Your app is still the one listening for connections, systemd just calls wait() until you exit, then launches you again.

There's no need for you to do a fork() or setsid() or whatever, that was a relic of the "just run all these init files as scripts" nature of sysv init.



Definitely. Also, when you're in non-systemd environments, runit or supervisord will happily manage your undaemons.


I just started using runit and really like how simple it is. I feel like nows a good time to plug void linux http://www.voidlinux.eu/ which I think is pretty cool, it's the only OS/distro I know that uses runit as the init system.


How does that work with nginx or haproxy, which support zero-downtime restarts?


That's a really interesting question, actually. (This was posted a day ago so I'm not sure anyone will read this any more, but...)

If the job of a process "supervisor" is to launch you, wait(2), launch you again, repeat... who has the role of doing zero-downtime restarts?

I'll define a zero-downtime restart in this instance as: a new process must be launched while the old process is still running, so it can negotiate a handoff of responsibility (via migrating who owns the port and draining connections in the case of nginx or haproxy), and the old process only dies once the handoff is complete.

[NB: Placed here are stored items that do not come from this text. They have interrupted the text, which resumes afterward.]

DFT results

We ran HSE06 on orthorhombic Ru$_{2}$CuAl$_{6}$ (space group Immm, orthorhombic) and found that its calculated band gap is 0.00 eV.

When orthorhombic TiMo$_{3}$Se$_{6}$Te$_{2}$ (space group Imm2, orthorhombic) is calculated with TASK, the density of states within about 0.4 eV of the Fermi level is 0.425 states/eV per atom.

We ran TPSSh on trigonal Cd$_{5}$Hg$_{3}$S$_{8}$ (space group P3m1, trigonal) (ordered, space group P3m1, 25% unlike pairs) and found that its calculated band gap is 1.08 eV.

When orthorhombic B$_{8}$P$_{6}$SbAs (space group Amm2, orthorhombic) (uniaxial [001] strain of -3.6%) is calculated with HSE06, the mean electron effective mass is 0.29 electron masses.

When VNiGe (space group P-6m2) is calculated with LDA, the density of states within about 0.2 eV of the Fermi level is 1.061 states/eV per atom and the mean Fermi velocity is 1.826 10⁵ m/s.

We ran LDA on hexagonal BaLi$_{2}$Si (space group P6$_{3}$/mmc, hexagonal) and found that its density of states within about 0.2 eV of the Fermi level is 0.291 states/eV per atom.

When tetragonal Sr$_{2}$Cd$_{3}$ZnGa$_{4}$ (space group P$\bar{4}$m2, tetragonal) is calculated with r2SCAN (remark: without LO-TO splitting), the highest zone-center phonon frequency is 186 cm⁻¹.

When monoclinic C$_{3}$H$_{6}$S (space group P2$_{1}$/c, monoclinic) (P = 1.5 GPa) is calculated with LDA, the mean electron effective mass is 6.36 electron masses.

When orthorhombic scandium sesquioxide (space group Pbca, orthorhombic) (+1.2% isotropic strain within the (100) plane) is calculated with r2SCAN, the hole mass (harmonic mean over directions) is 1.493 m_e, the energy relative to the unstrained cell is 3.213 meV/atom and the mean in-plane stress, positive in tension is 3.674 GPa.

We ran SevenNet-0 (machine-learned potential) on Mg2V2O7 (space group C2/m) and found that its volume is 12.6 Å³ per atom. In the lab, Mg2V2O7 (P-1) shows a volume of 12.13 Å³/atom (diffraction).

When cubic CdNbF$_{6}$ (space group Fm$\bar{3}$m, cubic) is calculated with LDA (remark: doubtful: the average over energy may be far from the value at the Fermi level itself, and can even change the other way), the density of states within about 0.2 eV of the Fermi level is 1.907 states/eV per atom.

We ran HSE06+D3(BJ) on orthorhombic ReW$_{3}$S$_{4}$Se$_{4}$ (space group Imm2, orthorhombic) and found that its formation energy is -0.70 eV per atom.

Computed values

SCAN0 run on Na2SiS3 (space group Cmc21) finished: calculated lowest direct band-gap energy E_dir = 5.290 eV
HSE06 hybrid DFT run on InB4P5 (space group R3m) finished: calculated electronic band gap = 0.00 eV
HSEsol run on rocksalt ZrC (space group Fm-3m), +2% uniaxial strain along [111] finished: mean atomic volume = 12.9 Å3/atom; vs experimental value: unstrained ZrC (Fm-3m): volume 12.98 Å³/atom (298 K, diffraction)
r2SCAN meta-GGA run on ScNiGe (space group P-62m) finished: resistivity ρ at 300 K = 27.9 micro-ohm cm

First-principles data

crystal, system, theory, remark, result
"m-ZrO2 (001) slab in vacuum (P21/c, 8 cation layers)", "in-plane lattice relaxed, with areas as cut, bare", r2SCAN+rVV10, not checked against measurements, "average Bader charge per cation in cation layer 1 from each surface, both sides averaged 2.61 e; average Bader charge per cation in cation layer 2 from each surface, both sides averaged 2.67 e; average Bader charge per cation in cation layer 3 from each surface, both sides averaged 2.67 e; average Bader charge per cation in cation layer 4 from each surface, both sides averaged 2.67 e"
"substrate-free HfO2 film with a thickness of 12 cation layers, cut parallel to the (001) plane of the polar Pca21 crystal", "polar axis c, bare, faces named by its polarization as cut", r2SCAN+rVV10, "not checked against measurements; the film left that phase as it relaxed, and what it became depends on the search; the phase may yet survive in DFT; a lower form may have been missed", "avg. cation Bader charge, cation layer no. 1 from positive polar face 2.59 e; avg. cation Bader charge, cation layer no. 2 from positive polar face 2.64 e; avg. cation Bader charge, cation layer no. 3 from positive polar face 2.64 e; avg. cation Bader charge, cation layer no. 4 from positive polar face 2.65 e; avg. cation Bader charge, cation layer no. 5 from positive polar face 2.65 e; avg. cation Bader charge, cation layer no. 6 from positive polar face 2.65 e"
a free-standing (110) film of 8 cation layers cut from monoclinic (P21/c) Hf0.5Zr0.5O2, "Hf and Zr in alternate planes, 2×1 cell, bare", r2SCAN+rVV10, not checked against measurements, mean Bader charge of the cations in cation layer 1 from the higher-vacuum-level face 2.59 e; mean Bader charge of the cations in cation layer 2 from the higher-vacuum-level face 2.64 e; mean Bader charge of the cations in cation layer 3 from the higher-vacuum-level face 2.66 e; mean Bader charge of the cations in cation layer 4 from the higher-vacuum-level face 2.66 e; mean Bader charge of the cations in cation layer 5 from the higher-vacuum-level face 2.66 e; mean Bader charge of the cations in cation layer 6 from the higher-vacuum-level face 2.66 e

First-principles data

According to GGA-PBEsol, the scandium aluminum nitride Sc2AlN3 [Cm] has a mean distance from the Sc site to its 4 nearest neighbours of 2.105 Å.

Calculated properties

MgTi₃Ni₂B₄ (Pmmm, #47)
functional: r2SCAN meta-GGA
ρ: 5.16 g/cm3
decomposition energy (negative if stable): 55 meV per atom
cohesion energy: 5.74 eV atom⁻¹
D(EF): 0.49 per eV per atom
Computed values

crystal & space group & functional & remark & ΔE$_{mix}$ vs. C2 RbTaOBr$_{4}$ and C2 RbTaOI$_{4}$ [meV per atom] \\
\hline
RbTaOI2Br2 & C2 & LDA & doubtful & 1.745 \\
When rhombohedral ZrBi2CaO6 [R-3] is calculated with HISS, the calculated smallest direct gap is 4.648 eV. We ran r2SCAN+D4 on orthorhombic AlInPSb [Pmm2] (P = 1.5 GPa) and found that its calculated smallest direct gap is 0.692 eV. When tetragonal Sc2CaSe4 [I422] is calculated with DFT-LDA, the calculated smallest direct gap is 0.897 eV. When B20 RuGe [P213] is calculated with HSE06 hybrid DFT (remark: doubtful), the calculated smallest direct gap is 0.675 eV. Measurements on RuGe (P213) find a band gap of 0.15 eV (B20 cubic, ceramic, electrical resistivity).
Computed values

half-Heusler TiRhSb in F-43m, (110) surface, 8.6 Å film | r2SCAN | ionization energy: 4.35 eV
TiAl3-type Pd3In in No. 139, Ag-on-Pd substitution (site 1 of 2), 1/24 substitution | r2SCAN | substitution energy: 0.21 eV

If you wanted this behavior with systemd/upstart/etc as a supervisor (where processes are foregrounded and monitored), the supervisor would require a special case for "restart" which would just start a new process and monitor that one instead, and not bother with killing the old one.

I have no idea if systemd can accommodate for this without switching to a non-supervised process management mode (which is definitely possible.) I don't have much familiarity with advanced systemd or upstart, although I have plenty of familiarity with mesos schedulers, which can be kind of a datacenter-level version of systemd, and in this instance we do "rolling restarts" where new instances are launched, we wait for them to pass health checks, and then we drain the old ones, while a load balancer is responsible for routing incoming connections to the healthy instances. It's an interesting notion for what a single machine's process supervisor should do in this case.


If nginx and haproxy switch over to SO_REUSEPORT (and the SO_REUSEPORT semantics are fixed in Linux to work like FreeBSD's) it should no longer be an issue: its own worker supervisor need not fork itself, and it can simply manage the children.